As the bus pulls up in front of a warehouse in an industrial quarter of the tiny town of Arcidossi, in the Tuscan region of Maremma, we have no idea that this will happen just a few hours later. Welcomed by two almost identical brothers, the owners and brewers of Amiata brewery, named after the nearby Amiata mountain, at this grey and dull structure, expectations are low. The brewery might not look it, but we soon to find out that the dullness of the outside converts into liveliness and excitement once we pass the doorstep.
Looking at the brothers is like seeing an older and a newer version of the same person. Or a mini me, since the younger one has just a little less of everything – except hair maybe.

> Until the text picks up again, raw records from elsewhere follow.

First-principles data

With the Bethe-Salpeter equation (on r²SCAN's bands), we obtain for K2LiAlH6 (Fm-3m) a binding energy of the lowest singlet exciton by the Bethe-Salpeter equation of 0.578 eV, a separation of the lowest singlet from the first that isn't dark of 578 meV and a height of the lowest singlet exciton above the lowest triplet of 220.3 meV.

With r2SCAN meta-GGA, we obtain for LuSn4 (R-3m) a volume of 31.8 Å³/atom.

With r2SCAN meta-GGA, we obtain for AgGa2AsS2 (P-4m2, tetragonal) a net moment of 0.00 μB/atom.

With r2SCAN meta-GGA, we obtain for RbZn2Sb2 (I4/mmm, tetragonal) a shear modulus of 14 GPa and a Young's modulus of 37 GPa.

With r2SCAN meta-GGA, we obtain for Gd3Si2B2 (Immm) a shear modulus of 83 GPa and a Young's modulus of 197 GPa.

With HSE06 hybrid DFT, we obtain for Li2MoSiN4 (I-4, tetragonal) a theoretical least direct gap of 3.24 eV and a theoretical band gap with spin-orbit coupling of 3.11 eV.

With r²SCAN+rVV10, we obtain for ordered Hg0.75Cd0.25Br2 (R-3m, rhombohedral) a volume of 29.9 Å³/atom.

With r²SCAN+U, with HSE06's ε∞, we obtain for CaCo3Ti4O12 (R3) a highest vibration at Γ, with the longitudinal shift of 802 cm⁻¹ and a largest principal refractive index of 2.37.

Calculations on the (010) surface of BeAl2Ta2O9 (Cc) with r2SCAN meta-GGA yield a surface energy of 1.71 J/m2.

As measured, GaS (P63/mmc) has a bulk modulus of 37 GPa. Calculations on GaS (P2/m, monoclinic) with r2SCAN meta-GGA yield a bulk modulus of 34 GPa.

Calculations on Ba3Al6Ge2O16 (P1, triclinic) with HSE06 hybrid DFT yield a theoretical least direct gap of 5.58 eV and a theoretical band gap with spin-orbit coupling of 5.45 eV.

With r2SCAN meta-GGA, we obtain for MgSi2C2 (R-3m, rhombohedral) (temperature: 300) a lattice thermal conductivity along c at 300 K by the Boltzmann equation in r2SCAN of 35.67 W/(m K).

With r²SCAN, from the optical spectrum, we obtain for Ba2Pd (P-3m1, trigonal) a plasma energy of the free electrons of 2.38 eV.

With r²SCAN+rVV10, we obtain for ZnCo2Se4 (Fd-3m) (temperature: 300) a lattice thermal conductivity along c at 300 K by the Boltzmann equation in r2SCAN of 15.23 W/(m K).

Calculations on HoNbB4 (P6/mmm) with GGA-PBEsol yield a phonon-limited resistivity at 300 K along the best direction of 6.34 μΩ cm, a ratio of the highest to the lowest resistivity by direction of 2.11, a phonon-limited resistivity at 77 K by Ziman's formula of 0.50 μΩ cm, a rise of the phonon-limited resistivity with temperature at 300 K of 0.512 % per K, a Drude lifetime of the electrons at 300 K of 31.9 fs and a plasma energy in PBEsol of 4.46 eV.

Calculations on Sc7O2N5 (P-1, triclinic) with r2SCAN meta-GGA yield a volume of 11.2 Å³/atom.

Calculations on Sc3Os3Ge2B(10-11) surface (P-6, hexagonal) with r2SCAN meta-GGA yield a surface energy of 2.03 J/m2.

Calculations on NiSnSe (P213, cubic) with r²SCAN+rVV10 yield a bulk modulus of 103 GPa.

With Meep, on r²SCAN with the gap of HSE06, we obtain for ordered SrMg2In0.75Ga0.75Al0.5N4 (Pm, monoclinic) (gap: HSE06, wavelength: 193, period: 100, width: 28, height: 150) a wire-grid extinction ratio at 193 nm of 46.8 dB and a wire-grid transmittance at 193 nm of 33 %.

With r2SCAN meta-GGA, we obtain for the (112) surface of Ce3MnC3 (Cmcm) a surface energy of 1.24 J/m2.

With r²SCAN+rVV10, we obtain for BiSbAsTe3SI (R3m, rhombohedral) a theoretical band gap of 0.72 eV.

With linear response in r²SCAN, we obtain for Y2NbC2 (P-3m1, trigonal) (spin-orbit: if heavy) an electron-phonon coupling λ of 0.39.

Calculations on LaHfSi4C2N5 (Cmc21) with r2SCAN meta-GGA yield a volume of 11.6 Å³/atom.

With anisotropic Eliashberg theory in PBEsol, we obtain for HfZr2TiPt4 (P1) a superconducting temperature by anisotropic Eliashberg theory of 0.0 K.

Calculations on La5Ni2Al3 (Cmcm, orthorhombic) with r²SCAN with the coupling to phonons yield a Sommerfeld coefficient γ in r2SCAN of 41.26 mJ/(mol K²).

Calculations on Se2S (C2, monoclinic) (wavelength: 405, thickness: 500, diameter: 20, bias: 1.2, gap: HSE06, bands: semilocal) with HSE06, with r²SCAN's spin-orbit correction yield a theoretical band gap in the photodiode of 2.03 eV.

Calculations on Sr2CaHf2Ta2O12 (P1, triclinic) (temperature: 300) with Boltzmann equation in the hybrid HSE06 yield a mean lattice thermal conductivity at 300 K by the Boltzmann equation in HSE06 of 2.47 W/(m K), a lattice thermal conductivity in its worst direction at 300 K by the Boltzmann equation in HSE06 of 2.11 W/(m K), a ratio of the best direction's lattice thermal conductivity to the worst's at 300 K by the Boltzmann equation in HSE06 of 1.30, a mean width of the phonons, as a share of their frequency, in HSE06 at 300 K of 3.4 % and a share of the lattice thermal conductivity that is tunnelling between modes at 300 K by the Boltzmann equation in HSE06 of 28.04 %.

Calculations on Ca2YCu3O6 (C2/m, monoclinic) with r2SCAN meta-GGA yield a theoretical band gap of 0.00 eV.

With r2SCAN meta-GGA, we obtain for Tm3O4F (C2/c) an energy of formation of -4.08 eV/atom.

Calculations on Lu2Sc2C3 (I213, cubic) (temperature: 600, bands: hse06, carriers: holes, doping: 19) with AMSET without the carriers' screening of phonons (r²SCAN's bands fitted to HSE06's, with spin-orbit coupling) yield a Seebeck coefficient with 10¹⁹ holes per cm³ at 600 K by AMSET of 305 μV/K, a peak power factor with holes at 600 K by AMSET of 26.3 μW/(cm K²), a peak power factor with holes at 600 K by AMSET along the best axis of 26.3 μW/(cm K²), a ratio of the best axis's peak power factor with holes at 600 K by AMSET to the worst axis's at that doping of 1.0 and a peak figure of merit with holes at 600 K for an assumed lattice of 0.75.

With HSE06 hybrid DFT, we obtain for MgZr4N6 (C2, monoclinic) an energy of formation of -1.54 eV/atom.

Calculations on ordered Sr0.5Ca0.5BrF (P4mm, tetragonal) with HSE06 hybrid DFT yield a theoretical band gap of 6.39 eV.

Both of them extremely tall, overweight, bald and sinister looking, they do not seem like worthwhile company, but their Tuscan warmth, their deep toned chuckle and their love for beer make them adorable. They are into beer. They are geeks. The beauty of it is that they know it. And love it.
They do not talk much; we almost have to pull information out of them. But they start getting excited as they understand that we are interested and want to taste whatever they will put before us. They pull out one beer after another, all named after mythical figures of the region. One of the beers is supposed to taste like sea breeze, another one is saffron infused, there is a barley wine, a pumpkin beer, coriander-orange peel ale and the list just keeps on going. Their production line reads like one long experiment. Using strange ingredients, fermenting this, adding that, bottle aging, you name it, they have tried it. Maybe successfully, maybe not. They say themselves that they are not there yet, that they are new to brewing, only having done it for about three years; and yes, after trying a certain amount of them some of the beers are certainly more weird and funky than refined and enjoyable. But their passion holds our attention.
The region is famous and holds an IGP for their chestnuts. Everywhere we have been, we have been served products containing these local wonders: castagniaccio, bread with chestnuts, roasted chestnuts. So why not a chestnut beer? Of course they make that. Three different ones. They call it “Bastarda Rossa”, red bastard, made with 20% chestnuts, double bastard, “Bastarda Doppia” made with twice the amount and “Vecchia Bastarda”, old bastard, which is the double bastard kept in wine barrels for nine month before bottling. We try one after another, spitting throughout the tasting, slowly but surely feeling the influence of the alcohol or maybe just dizzy and delirious from the many, countless impressions thrown at us. Nevertheless, the chestnut beer is interesting and saying no is would not be very polite. The beer has a red shimmer to it, hence the name. It foams heavily in the glass and easily gives away the sweet nutty aroma from the chestnuts. Tasting it reveals that it is no joke. It tastes like chestnuts, pretty unforgivingly. Like it or not, the taste is there, in your face. It is a very sweet beer, not very refreshing and the bubbles seem to disappear to make it even heavier, but it is unlike anything else. As we compliment the brothers, they already pour the double.
When asked if they want to join us for dinner, the younger brother pulls out his cellphone and we understand he has prior engagements he has to settle first if possible. “Mamma?” we hear him say before he is out of hearing distance. After a few minutes he returns and announces that dinner was not on the stove yet, so they would be happy to join us.